This completes the proof. □

For the operator Ψ̃, we can obtain the following conclusion using Lemma 3.3.

Lemma 3.4

Let hypotheses (H2)(1), (H3)(1), (3) and (H4)(1) hold. Then the operator $\tilde{\Psi}:B^{0}_{l_{a}}\rightarrow B^{0}_{l_{a}}$ is continuous provided that

$$ \frac{N\gamma d_{3}+\Gamma(q)H_{1}l_{0}}{\Gamma(q)(1-N\sum_{i=1}^{n}|c_{i}|)} \biggl(\frac{N_{u}a^{q}}{q}+1 \biggr)< 1. $$

(14)

Proof

Firstly we show that $\tilde{\Psi}(B_{r})\subset B_{r}$ for some $r>0$. If this was not true, there would exist $z\in B_{r}$ and $t_{r}\in J$ such that $\|\tilde{\Psi}(z)(t_{r})\|>r$. From Lemmas 2.2 and 3.3, we have

$$\begin{aligned} r < & \big\| (\tilde{\Psi} z) (t_{r})\big\| \\ \leq&\big\| \varpi(t_{r}) \tilde{\mathcal {P}}(z)\big\| +\bigg\| \int_{0}^{t_{r}}(t_{r}-s)^{q-1} \nu(t_{r}-s)\mathcal {P}(s;z)\,ds\bigg\| \\ &{} +\Bigg\| \varpi(t_{r})\sum_{i=1}^{n}c_{i}Kg(t_{i},z_{t_{i}}+ \tilde {\varphi}_{t_{i}})\Bigg\| +\big\| g(t_{r},z_{t_{r}}+\tilde{ \varphi}_{t_{r}})\big\| \\ \leq& \big\| \varpi(t_{r})\tilde{\mathcal{P}}(z)\big\| +\frac{N}{\Gamma(q)} \int _{0}^{t_{r}}(t_{r}-s)^{q-1} \biggl\{ N_{1}N_{2}\|x_{1}\| \\ &{} +N_{u} \biggl[d_{3}\|S_{r}\|_{L^{\frac{1}{q_{3}}}}+\frac{\Gamma (q)H_{1}(1+r')}{N} \biggr]+S_{r}(s) \biggr\} \,ds +\frac{H_{1}(1+r')}{1-N\sum_{i=1}^{n}|c_{i}|} \\ \leq& \big\| \varpi(t_{r})\tilde{\mathcal{P}}(z)\big\| +\frac {NN_{1}N_{2}a^{q}}{\Gamma(q+1)} \|x_{1}\| +\frac{Nd_{3}}{\Gamma(q)} \biggl(\frac{N_{u}a^{q}}{q}+1 \biggr) \|S_{r}\| _{L^{\frac{1}{q_{3}}}}+H_{1}\bigl(1+r' \bigr)\frac{N_{u}a^{q}}{q} \\ &{} +\frac{H_{1}(1+r')}{1-N\sum_{i=1}^{n}|c_{i}|} \\ \leq&\frac{NN_{1}N_{2}a^{q}\|x_{1}\|}{\Gamma(q+1)(1-N\sum_{i=1}^{n}|c_{i}|)} +\frac{Nd_{3}}{\Gamma(q)(1-N\sum_{i=1}^{n}|c_{i}|)} \biggl(\frac {N_{u}a^{q}}{q}+1 \biggr) \|S_{r}\|_{L^{\frac{1}{q_{3}}}} \\ &{} +\frac{H_{1}(1+r')}{1-N\sum_{i=1}^{n}|c_{i}|} \biggl(\frac {N_{u}a^{q}}{q}+1 \biggr). \end{aligned}$$

Dividing both sides by r and taking the lower limit as $r\rightarrow +\infty$, we have

$$1\leq\frac{N\gamma d_{3}+\Gamma(q)H_{1}l_{0}}{\Gamma(q)(1-N\sum_{i=1}^{n}|c_{i}|)} \biggl(\frac{N_{u}a^{q}}{q}+1 \biggr), $$

which is contrary to inequality (14). And thus $\tilde{\Psi }(B_{r})\subset B_{r}$ for some $r>0$.

┄┄┄┄┄┄┄┄┄┄

**Tasks to complete**:
- a) Answer these from the passage on the operator Ψ̃.
(i) What property does Lemma 3.4 state that the operator has under the given conditions?
(ii) By what are both sides divided before the lower limit is taken?
(iii) What is the number of the inequality that the final result is contrary to?
- b) List the number of every lemma mentioned in the passage on the operator Ψ̃, giving each number once.

┄┄┄┄┄┄┄┄┄┄

Si 0.836 0.727 11.208
Si 0.836 3.86 11.781
Ni 2.508 2.272 11.963
Ni 0.836 6.095 12.041
Ni 2.508 4.51 13.382
Ni 0.836 0.788 13.462
Si 2.508 6.765 13.609
Si 2.508 2.307 14.23
Si 0.836 4.223 14.943
Si 0.836 7.314 15.588
Ni 2.508 5.733 15.731
Ni 0.836 2.012 15.787
Ni 2.508 0.398 17.158
Ni 0.836 4.244 17.21
Si 2.508 2.66 17.366
Si 2.508 5.752 17.995
Si 0.836 0.112 18.727
Si 0.836 3.205 19.331
Ni 2.508 1.633 19.482
Ni 0.836 5.454 19.575
Ni 2.508 3.804 20.938
Ni 0.836 0.092 20.957
Si 2.508 6.032 21.103
Si 2.508 1.632 21.735
Si 0.836 3.433 22.56
Si 2.508 7.172 23.196
Ni 0.836 1.213 23.275
Ni 2.508 4.904 23.299
Ni 2.508 2.713 24.671
Ni 0.836 6.55 24.691
Si 0.836 4.306 24.903
Si 0.836 1.197 25.541
Si 2.508 6.831 26.264
Si 2.508 3.699 26.837
Ni 0.836 5.287 27.018
Ni 2.508 1.464 27.097
Ni 0.836 3.049 28.437
Ni 2.508 6.771 28.517
Si 0.836 0.794 28.665
Si 0.836 5.252 29.285
Si 2.508 3.335 29.999

One form of the boundary (56 Ni and 56 Si atoms), relaxed in r2SCAN:
112
Lattice="6.6893 0 0 0 7.5588 0 0 0 26.6576" pbc="T T T"
Si 0.833 2.857 0.574
Si 4.184 2.851 0.571
Si 2.505 0.928 1.307
Si 5.857 0.922 1.303
Si 2.508 5.395 1.923
Si 5.854 5.388 1.91
Ni 2.514 3.13 2.147
Ni 5.848 3.127 2.143
Ni 0.836 6.976 2.101
Ni 4.181 6.978 2.059
Ni 4.182 4.731 3.47
Ni 0.835 4.767 3.464
Ni 2.504 0.917 3.575
Ni 5.859 0.916 3.575
Si 0.836 2.48 3.717
Si 4.182 2.479 3.773
Si 4.182 6.938 4.287
Si 0.836 6.973 4.408
Si 2.506 5.035 5.018
Si 5.857 5.037 5.018
Ni 0.835 3.522 5.695
Si 2.514 1.96 5.781
Si 5.848 1.958 5.781
Ni 4.182 3.565 5.825
Ni 2.637 7.201 5.903
Ni 5.726 7.201 5.904
Ni 2.244 4.953 7.258
Ni 6.118 4.954 7.258
Si 0.837 6.875 7.303
Si 4.18 6.21 7.395
Si 4.18 2.43 7.811
Ni 2.244 1.174 7.948
Ni 6.118 1.174 7.948
Si 0.837 3.095 7.903
Ni 2.637 3.422 9.303
Ni 5.726 3.422 9.302
Si 2.514 5.739 9.425
Si 5.848 5.738 9.425
Ni 4.182 7.344 9.381
Ni 0.835 7.302 9.511
Si 2.506 1.256 10.188
Si 5.857 1.257 10.188
Si 0.836 3.193 10.798
Si 4.182 3.159 10.919
Si 4.182 6.259 11.433
Si 0.836 6.26 11.489
Ni 2.504 4.697 11.631
Ni 5.859 4.696 11.631
Ni 0.835 0.987 11.742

┄┄┄┄┄┄┄┄┄┄

**Answers to the exercise**:
- a)
(i) It is continuous.
(ii) r
(iii) (14)

- b)
3.3
3.4
2.2